A: I can’t say definitively that there is one that has no superconsumers, but the part I find interesting is that as long as you hold on to the philosophy and the values of what it means to people who buy a lot, use a lot, and care a lot, then you actually can be free from constraints of typical assumptions. So I’ll give you an example of Generac, a #1 manufacturer of standby generators. A superconsumer of generators would make no sense, unless you have two houses. Why would you buy more than one generator for the same house, right? But what we had discovered was that the vast majority of people who bought generators bought them because of a bad event – their power went out and it was freezing, or there was a bad hurricane and they were sweltering. But there were a small set of people who were buying these generators with no clear reason why, so we explored what is going on there. We found that the people who were proactive about buying generators tended to have more life insurance than they needed, they tended to be vitamin super consumers, which has the same idea of insurance, and they tended to have more than two refrigerators and freezers. Therefore, the way that you sold and marketed to these consumers was very simple. Why would this consumer spend $10,000 for a generator that they don’t need? Well, they also have $3,000 worth of food stored in their fridge. And that’s a clear ROI for companies.

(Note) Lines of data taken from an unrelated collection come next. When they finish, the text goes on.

Relaxed crystal structures

Sr7CaTa16O48 (Cm), relaxed in r2SCANh:
{"group": "Cm", "cell": {"a": 11.171, "b": 15.207, "c": 12.364, "beta": 116.8}, "sites": [["Sr", "2a", 0, 0, 0], ["Sr", "2a", 0.0373, 0, 0.4997], ["Sr", "2a", 0.4993, 0, 0.9988], ["Sr", "4b", 0.4608, 0.25, 0.4209], ["Sr", "4b", 0.4972, 0.25, 0.92], ["Ca", "2a", 0.5401, 0, 0.4996], ["Ta", "4b", 0.1585, 0.3778, 0.3179], ["Ta", "4b", 0.1619, 0.1223, 0.3186], ["Ta", "4b", 0.1943, 0.1228, 0.8164], ["Ta", "4b", 0.1945, 0.3777, 0.8171], ["Ta", "4b", 0.302, 0.1275, 0.1018], ["Ta", "4b", 0.3028, 0.3726, 0.103], ["Ta", "4b", 0.3355, 0.373, 0.6024], ["Ta", "4b", 0.3394, 0.1264, 0.6025], ["O", "2a", 0.1134, 0, 0.3306], ["O", "2a", 0.2535, 0, 0.83], ["O", "2a", 0.3054, 0, 0.6069], ["O", "2a", 0.3365, 0, 0.1051], ["O", "2a", 0.6099, 0, 0.3335], ["O", "2a", 0.7556, 0, 0.8319], ["O", "2a", 0.8023, 0, 0.6061], ["O", "2a", 0.8353, 0, 0.1052], ["O", "4b", 0.0336, 0.0999, 0.6734], ["O", "4b", 0.0365, 0.4016, 0.6713], ["O", "4b", 0.1271, 0.1082, 0.9353], ["O", "4b", 0.1267, 0.392, 0.9352], ["O", "4b", 0.1485, 0.3606, 0.4851], ["O", "4b", 0.1532, 0.1414, 0.4841], ["O", "4b", 0.1597, 0.2503, 0.8131], ["O", "4b", 0.176, 0.1005, 0.1736], ["O", "4b", 0.1757, 0.4002, 0.1748], ["O", "4b", 0.1917, 0.2501, 0.317], ["O", "4b", 0.2421, 0.2502, 0.0891], ["O", "4b", 0.3218, 0.1493, 0.7458], ["O", "4b", 0.322, 0.3498, 0.7472], ["O", "4b", 0.3444, 0.3925, 0.4362], ["O", "4b", 0.3487, 0.105, 0.4358], ["O", "4b", 0.3694, 0.1421, 0.9833], ["O", "4b", 0.3696, 0.358, 0.9843], ["O", "4b", 0.3821, 0.25, 0.5882], ["O", "4b", 0.4617, 0.1508, 0.2453], ["O", "4b", 0.4628, 0.3507, 0.2462]]}

Relaxed surfaces of GeNi2Ga2 (P-3m1)

Miller indices refer to the conventional cell with roughly a = 4.0 Å, c = 4.9 Å. A slab's termination, or an adsorbate's site, needn't be the most stable one. Unless it was free, the lattice is the bulk crystal's, which may come from another functional.

A (0001) slab (4 Ga, 2 Ge and 4 Ni atoms), relaxed in RPBE:
10
Lattice="4.1187 0 0 -2.0594 3.5669 0 0 0 22.6466" pbc="T T F"
Ga 0 2.378 6.868
Ni 2.059 1.189 8.118
Ge 0 0 8.623
Ni 0 2.378 9.568
Ga 2.059 1.189 10.616
Ga 0 2.378 12.03
Ni 2.059 1.189 13.078
Ge 0 0 14.024
Ni 0 2.378 14.528
Ga 2.059 1.189 15.778

A (0001) slab with C added as an adsorbate (1 C, 12 Ga, 6 Ge and 12 Ni atoms), relaxed in RPBE with the first 18 atoms held:
31
Lattice="0 7.1339 0 -6.1781 3.5669 0 0 0 22.6466" pbc="T T F"
Ga -4.119 2.378 5.618
Ga 0 2.378 5.618
Ga -2.059 5.945 5.618
Ni -2.059 1.189 6.868
Ni -4.119 4.756 6.868
Ni 0 4.756 6.868
Ge 0 0 7.373
Ge -2.059 3.567 7.373
Ge -4.119 7.134 7.373
Ni -4.119 2.378 8.318
Ni 0 2.378 8.318
Ni -2.059 5.945 8.318
Ga -2.059 1.189 9.366
Ga -4.119 4.756 9.366
Ga 0 4.756 9.366
Ga -4.119 2.378 10.78
Ga 0 2.378 10.78
Ga -2.059 5.945 10.78
Ni -1.998 1.154 11.93
Ni -4.17 4.752 11.886
Ni -0.022 4.802 11.886
Ge -2.029 3.549 12.702
Ge -4.088 7.117 12.702
Ge -0.028 0.016 12.899
Ni -4.012 2.316 13.147
Ni -2.129 5.857 13.261
Ni -6.137 6.049 13.261
C -5.111 2.951 14.578
Ga -4.079 4.742 14.669
Ga -6.146 8.296 14.669
Ga -2.025 1.169 14.832

A (0001) slab with C added as an adsorbate (1 C, 12 Ga, 6 Ge and 12 Ni atoms), relaxed in RPBE with the first 18 atoms held:
31
Lattice="0 7.1339 0 -6.1781 3.5669 0 0 0 22.6466" pbc="T T F"
Ga -4.119 2.378 5.618
Ga 0 2.378 5.618
Ga -2.059 5.945 5.618
Ni -2.059 1.189 6.868
Ni -4.119 4.756 6.868
Ni 0 4.756 6.868
Ge 0 0 7.373
Ge -2.059 3.567 7.373
Ge -4.119 7.134 7.373
Ni -4.119 2.378 8.318
Ni 0 2.378 8.318
Ni -2.059 5.945 8.318
Ga -2.059 1.189 9.366
Ga -4.119 4.756 9.366
Ga 0 4.756 9.366
Ga -4.119 2.378 10.78
Ga 0 2.378 10.78
Ga -2.059 5.945 10.78
Ni -2.099 1.24 11.918
Ni -4.151 4.681 11.938
Ni -6.114 8.341 11.931
Ge -2.125 3.581 12.692
Ge -4.079 7.194 12.699
Ge -6.167 10.648 12.728
Ni -2.069 5.948 13.037
Ni -0.006 2.383 13.176
Ni -4.142 2.423 14.055
Ga -1.996 2.247 15.084
Ga -5.058 4.36 15.112
Ga -5.372 7.777 15.057
C -0.02 2.414 15.245

A (0001) slab with C added as an adsorbate (1 C, 12 Ga, 6 Ge and 12 Ni atoms), relaxed in RPBE with the first 18 atoms held:
31
Lattice="0 7.1339 0 -6.1781 3.5669 0 0 0 22.6466" pbc="T T F"
Ga -4.119 2.378 5.618
Ga 0 2.378 5.618
Ga -2.059 5.945 5.618
Ni -2.059 1.189 6.868
Ni -4.119 4.756 6.868
Ni 0 4.756 6.868
Ge 0 0 7.373
Ge -2.059 3.567 7.373
Ge -4.119 7.134 7.373
Ni -4.119 2.378 8.318
Ni 0 2.378 8.318
Ni -2.059 5.945 8.318
Ga -2.059 1.189 9.366
Ga -4.119 4.756 9.366
Ga 0 4.756 9.366
Ga -4.119 2.378 10.78
Ga 0 2.378 10.78
Ga -2.059 5.945 10.78
Ni -2.029 1.209 11.86
Ni -6.145 8.339 11.86
Ni -4.161 4.732 11.991
Ge -6.17 3.571 12.687
Ge -2.133 3.572 12.76
Ge -4.151 7.068 12.76
Ni -2.09 5.927 13.139
Ni -0.086 2.481 13.265
Ni -4.072 9.386 13.265
Ga -0.038 4.715 14.603
C -0.942 6.59 14.558
Ga -2.114 8.311 14.603
Ga -5.01 4.241 15.187

A (0001) slab (12 Ga, 6 Ge and 12 Ni atoms), relaxed in RPBE with the first 18 atoms held:
30
Lattice="0 7.1339 0 -6.1781 3.5669 0 0 0 22.6466" pbc="T T F"
Ga -4.119 2.378 5.618
Ga 0 2.378 5.618
Ga -2.059 5.945 5.618
Ni -2.059 1.189 6.868
Ni -4.119 4.756 6.868
Ni 0 4.756 6.868
Ge 0 0 7.373
Ge -2.059 3.567 7.373
Ge -4.119 7.134 7.373
Ni -4.119 2.378 8.318
Ni 0 2.378 8.318
Ni -2.059 5.945 8.318
Ga -2.059 1.189 9.366
Ga -4.119 4.756 9.366
Ga 0 4.756 9.366
Ga -4.119 2.378 10.78
Ga 0 2.378 10.78
Ga -2.059 5.945 10.78
Ni 0 4.756 11.792
Ni -2.059 1.189 11.874
Ni -4.119 4.756 11.878
Ge -2.116 3.537 12.861
Ge -6.175 3.631 12.861
Ge -4.065 7.1 12.859
Ni -0.002 2.445 13.211
Ni -2 5.913 13.21
Ni -4.176 9.476 13.211
Ga 0 4.756 14.421
Ga -4.119 4.757 14.829
Ga -2.061 8.323 14.812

Q: With the commoditization of markets due to the digital revolution, is it possible that your book on superconsumers may be right for companies today, but perhaps not in the next couple of years to come?
A: The interesting thing about commoditization of markets is that oftentimes, it can be superconsumers driving the commoditization in the sense that they have determined that a particular category is greatest value to them and is the lowest cost version of it, because it serves a very basic need. Then they discover that there is an adjacent category that wasn’t on their radar that serves their same need better. Superconsumers are the ones that I believe are at the root of every disruption. Whether it’s one category being commoditized, another one being created, there’s a superconsumer in the mix there that has caused that shift.
Q: In building a strong platform business, what is the role of superconsumers?
A: Any platform has a beginning and you want to show proof of concept. Superconsumers are often overlapping with lead users and early adopters in a way that’s important to that. The example of Uber is an interesting one, because I have heard other podcasts talk about Uber in areas like LA, which don’t have a lot of public transportation, has really revitalized the restaurant industry, because you can go out and drink. If you add a bottle of wine to your bill, then the margin goes up and that can make or break a restaurant. Someone might use an Uber to get to the airport, but to say: “Let’s go out and thanks to Uber, we can both enjoy ourselves since none of us have to be a designated driver,” has created growth in the restaurant industry while creating growth for Uber.